Goat Island
COURSE SIZE: 24 Participants
Goat Island’s performance work is a series of responses: to the exercises we give ourselves, to our surroundings, to the events of the world but, mostly to each other. We perform responses for each other back and forth. The conversation goes further than were we just talking. At the end of the conversation we have a piece in front of us and it's ready to show. These conversations take place over a long period of time. As in a chess match, each response is carefully considered. Time, and therefore dreams and reverie, are part of the conversation. These conversations can be two years long. This gives time for a history to grow and for us to interpret it, for distortions to take on their own meaning, their own demands.
The idea of response has become very important to the culture of Goat Island’s teaching. In workshops, each presentation of work is met with some kind of artistic response: a work of art that could not have existed without the work it is responding to. These responses are individual contributions to a conversation that stretches throughout the week. In this way work begets more work and all of the work is inextricably linked. This practice destabilizes the boundaries between critical and creative modes in order to enrich them both.

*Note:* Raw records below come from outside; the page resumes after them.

Simulation summary

When Ge₃C in R3m, no. 160 is calculated with DFT-PBEsol (remark: without LO-TO splitting), the maximum zone-center phonon frequency (no LO-TO splitting) is 624 cm⁻¹.

We ran HSE06@PBE on neutral antisite Cd on the Sn sublattice (site 3 of 5) in Sn₅CdS₆ in Pm, no. 6 (24-atom supercell) and found that its theoretical largest Eg near the Fermi energy is 1.094 eV and its theoretical HOMO-LUMO gap is 1.094 eV.

We ran r2SCAN+D3(BJ) on a sheet of BiSbS₂I₂ in Pmn2₁, no. 31 (2L) and found that its E_vac − E_CBM is 3.9 eV.

We ran DFT-PBEsol on LaYAl2O6 in I-42m and found that its electron effective mass m* is 0.63 m₀.

When a (0 0 1)-oriented surface of cubic ZrN (6.9-Å-thick slab) is calculated with DFT-PBE, the specific surface energy is 1.4 J m⁻².

We ran DFT-PBEsol on a (11-20)-oriented surface of CoPtOSe in R3m, no. 160 (7.7-Å-thick slab) and found that its specific surface energy is 0.7 J m⁻².

We ran MACE-MPA-0 (machine-learned potential) on the (100) surface of Si3C2Ge in I-4m2 (8.1 Å film) and found that its specific surface energy is 1.5 J m⁻².

When a (0 0 1)-oriented surface of TaCuS₃ in Pnma, no. 62 (17.5-Å-thick slab) is calculated with DFT-PBEsol, the E_vac − E_CBM is 5.2 eV.

When a (0 1 0)-oriented surface of HgCd₂STe₂ in Imm2, no. 44 (6.7-Å-thick slab) is calculated with r2SCAN+rVV10, the E_vac − E_CBM is 4.4 eV.

We ran GLLB-SC on a sheet of α-MoO3 in Pnma (1 layer) and found that its electron effective mass m* is 0.67 m₀.

When neutral antisite La on the Al sublattice in AlLaSi in I4₁md, no. 109 (supercell size: 30 atoms, reference: pure elements) is calculated with AM05 (remark: doubtful: it includes the strain energy of another functional's geometry), the E_form is 2.2 eV.

When AgNaCs₂F₆ in I4/mmm, no. 139 is calculated with DFT-PBE, the formation enthalpy is -2.1 eV atom⁻¹.

We ran DFT (r2SCAN) on a (11-20)-oriented surface of ZnAlInO₄ in R3m, no. 160 (8.2-Å-thick slab) and found that its VBM depth below vacuum is 6.2 eV.

We ran DFT-PBE on a neutral Zn vacancy in spinel SnZn₂O₄ (28-atom supercell) and found that its total spin magnetic moment of the cell is 2 μB and its largest local spin magnetic moment μ_spin is 0.168 μB.

When Ta₂HfSi₆ in C222, no. 21 is calculated with DFT (r2SCAN), the formation enthalpy is -0.5 eV atom⁻¹.

When a (100) film of MnP (about 8 Å thick, with B for the outermost P) is calculated with DFT-PBE, the total magnetic moment per atom is 0.9 μB/atom.

When the (110) surface of YPtSb in F-43m (4.6 Å film) is calculated with DFT (r2SCAN), the average nearest-neighbor distance is 2.678 angstrom, the film thickness measured between the outermost atomic centers is 2.477 angstrom and the shortest interatomic distance is 2.624 angstrom.

When SnSSe in C2 is calculated with DFT-PBE, the lattice parameter a is 13.09 angstrom, the b is 7.634 angstrom and the length of lattice vector c is 7.638 angstrom.

We ran DFT-PBE on a (0001)-oriented surface of TiCoO₃ in R-3, no. 148 (9.3-Å-thick slab) and found that its average nearest-neighbor distance is 1.899 angstrom and its shortest interatomic distance is 1.860 angstrom.

When the (100) surface of HfVSi in P4/nmm (3.6 Å film) is calculated with PET-OMAD-S (machine-learned potential), the specific surface energy is 2.5 J m⁻².

When the (010) surface of Ta3CN2 in Cm (8.9 Å film) is calculated with DFT (r2SCAN), the specific surface energy is 3.1 J m⁻².

When neutral antisite Li on the Ta sublattice in NbTaLi₂O₆ in R3, no. 146 (40-atom supercell) is calculated with HSEsol, the theoretical HOMO-LUMO gap is 0.000 eV, the total spin magnetic moment of the cell is 4 μB and the largest local spin magnetic moment μ_spin is 0.960 μB.

When the (11-20) surface of BiCu in P63/mmc (8.8 Å film) is calculated with DFT (r2SCAN), the D(E) averaged from about 0.2 eV below to about 0.2 eV above EF is 0.273 states/eV per atom.

When Ti₂ZrHfO₈ in Pm, no. 6 is calculated with PBE0, the theoretical band gap Eg is 5.1 eV.

We ran WC on a (0 1 0)-oriented surface of GaAgAsBr in Cc, no. 9 (12.5-Å-thick slab) and found that its VBM depth below vacuum is 4.7 eV.

When a neutral Li vacancy in MnLi₂F₆ in P4₂/mnm, no. 136 (36-atom supercell) is calculated with DFT-PBEsol, the total spin magnetic moment of the cell is 11 μB and the largest local spin magnetic moment μ_spin is 2.616 μB.

We ran DFT (r2SCAN) on YScTaNbO8 in P2 and found that its formation enthalpy is -3.4 eV atom⁻¹.

When a (1 0 1)-oriented surface of theta-CuAl₂ (7.5-Å-thick slab) is calculated with vdW-DF-cx, the work function is 4.4 eV.

When a (1 0 0)-oriented surface of TaYO₄ in P2₁, no. 4 (5.1-Å-thick slab) is calculated with DFT-PBEsol, the theoretical band gap Eg is 3.0 eV. When bulk TaYO4 (phase not stated) is measured, the optical gap is 5.0 eV (luminescence excitation spectrum).

We ran DFT-PBEsol on Al₆SbAs₄P in Cm, no. 8 and found that its bulk modulus B is 71 GPa.

We ran DFT-PBE on a neutral Sn vacancy in GeSiCSn in R3m, no. 160 (supercell size: 28 atoms, reference: pure elements) and found that its E_form is 3.4 eV.

We ran DFT (r2SCAN) on a neutral W vacancy (next to 3 Ge and 7 Si) in W3GeSi5 in Fmm2 (27-atom cell, from the pure elements) and found that its E_form is 2.8 eV.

The Goat Island workshop aims to provide an opportunity for artists to work and study together in a structured, creative environment. Participants are invited from the visual arts (including video, architecture, and other forms of visual/spatial/durational expression), live and performance art, music, dance, and theatre. Disciplines of performance, installation, writing, movement, music, research, publication and documentation are examined in various forms and combinations dictated by the interests of the participants as well as those of the instructors. Sessions combine theory and practice, investigating forms of thought and presentation, styles of collaboration, historical and philosophical perspectives and methods of individual and collective expression and creativity. The emphasis of the workshop is on the development and encouragement of new theory and practice in art/performance.

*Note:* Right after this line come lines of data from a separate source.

First-principles data

Compound; Space group; Case; measured; Method; Remark; Result
Ru2Y2O7; Fd-3m, cubic; uniaxial [001] strain of -0.5%; unstrained Ru2Y2O7 (cubic pyrochlore, Fd-3m): ordered moment 1.36 μB (for Ru, neutron powder diffraction); r²SCAN; -; "electronic DOS in a window of about ±0.4 eV centered on the Fermi energy 0.241 states/eV per atom; degree of spin polarisation around E_F -94.16 %; largest on-site spin moment 1.604 Bohr magnetons; total energy per atom referenced to zero strain 0.282 meV per atom; uniaxial tensile stress (negative in compression) -1.262 GPa"
MgCuHfO4; Imma; -; -; r²SCAN; -; "electronic DOS in a window of about ±0.4 eV centered on the Fermi energy 0.125 states/eV per atom; degree of spin polarisation around E_F -92.12 %; largest on-site spin moment 0.705 Bohr magnetons"
Al3B4Sb5As2; Imm2, orthorhombic; -; -; r²SCAN+rVV10; -; electronic DOS in a window of about ±0.4 eV centered on the Fermi energy 0.059 states/eV per atom
Ga6Hf10N; P-31m, trigonal; -; -; v2-sregTM; -; electronic DOS in a window of about ±0.4 eV centered on the Fermi energy 0.647 states/eV per atom
SnSi6C2Ge5; R3m, rhombohedral; at p = 1.5 GPa; -; PBEsol; -; electronic DOS in a window of about ±0.4 eV centered on the Fermi energy 0.093 states/eV per atom
PtCu3RuTa; Cm, monoclinic; Cm ordering, 33% unlike pairs; -; PBEsol; -; "electronic DOS in a window of about ±0.4 eV centered on the Fermi energy 0.653 states/eV per atom; ΔE vs. R3m order 16.59 meV per atom"
Ni3Pd6Sn2Bi; P3m1; -; -; WC; -; electronic DOS in a window of about ±0.4 eV centered on the Fermi energy 0.731 states/eV per atom
Y8C2BiPb3; Amm2, orthorhombic; +1.6% (001) biaxial strain; -; PBEsol; -; "electronic DOS in a window of about ±0.4 eV centered on the Fermi energy 0.441 states/eV per atom; total energy per atom referenced to zero strain 6.507 meV per atom; average in-plane normal stress (+ tensile, − compressive) 2.461 GPa"
PdF2-type CoF2; -; moments aligned ↑↑↓↓; CoF2 (P42/mnm): ordered moment 2.57 μB (for Co, at a low temperature); PBEsol; -; "electronic DOS in a window of about ±0.4 eV centered on the Fermi energy 1.294 states/eV per atom; largest on-site spin moment 2.596 Bohr magnetons; ΔE with respect to the parallel-spin start 37.31 meV per Co atom"
Mg2GdCu; I4/mmm; -; -; PBEsol; -; "electronic DOS in a window of about ±0.4 eV centered on the Fermi energy 0.913 states/eV per atom; Voigt–Reuss–Hill shear modulus 16.80 GPa; Hill Young's modulus E_H 45.46 GPa; frequency of the highest optical mode at Γ in the computed cell 255.3 1/cm; largest on-site spin moment 7.150 Bohr magnetons; Poisson's ratio (Hill) 0.353"
Zr3PdNi3Bi4; Pm; -; -; r²SCAN; -; electronic DOS in a window of about ±0.4 eV centered on the Fermi energy 0.473 states/eV per atom
Au2LiF4; Fd-3m, cubic; -; -; LDA; -; electronic DOS in a window of about ±0.4 eV centered on the Fermi energy 1.351 states/eV per atom
Pd2AgCu3; I4/mmm; -; -; r²SCAN+D3(BJ); -; electronic DOS in a window of about ±0.4 eV centered on the Fermi energy 0.261 states/eV per atom
Sn2Cu4AgNi5; Cm, monoclinic; -; -; PBEsol; -; electronic DOS in a window of about ±0.4 eV centered on the Fermi energy 0.538 states/eV per atom
MoZrSi; Pnma, orthorhombic; biaxially strained by +2% in the (100) plane, cell otherwise fixed; -; PBEsol; -; "electronic DOS in a window of about ±0.4 eV centered on the Fermi energy 0.498 states/eV per atom; total energy per atom referenced to zero strain 16.79 meV per atom; average in-plane normal stress (+ tensile, − compressive) 7.911 GPa"
HfZr2Pt2NiAl3; Cm; -; -; PBEsol; -; electronic DOS in a window of about ±0.4 eV centered on the Fermi energy 0.474 states/eV per atom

Goat Island is a collaborative performance group based in Chicago, USA. Since their inception in 1987, Goat Island has created nine performance works and toured the US, Canada, UK, and Europe; in 2005 the group performed their latest completed work at The 51st Venice Biennale in 2005. They have produced a number of publications, focusing on both their performance and educational work. They have also produced three film projects developed out of their live performances. Goat Island has received six U.S. National Endowment for the Arts grants and was the subject of a Public Broadcasting Service documentary in 1996.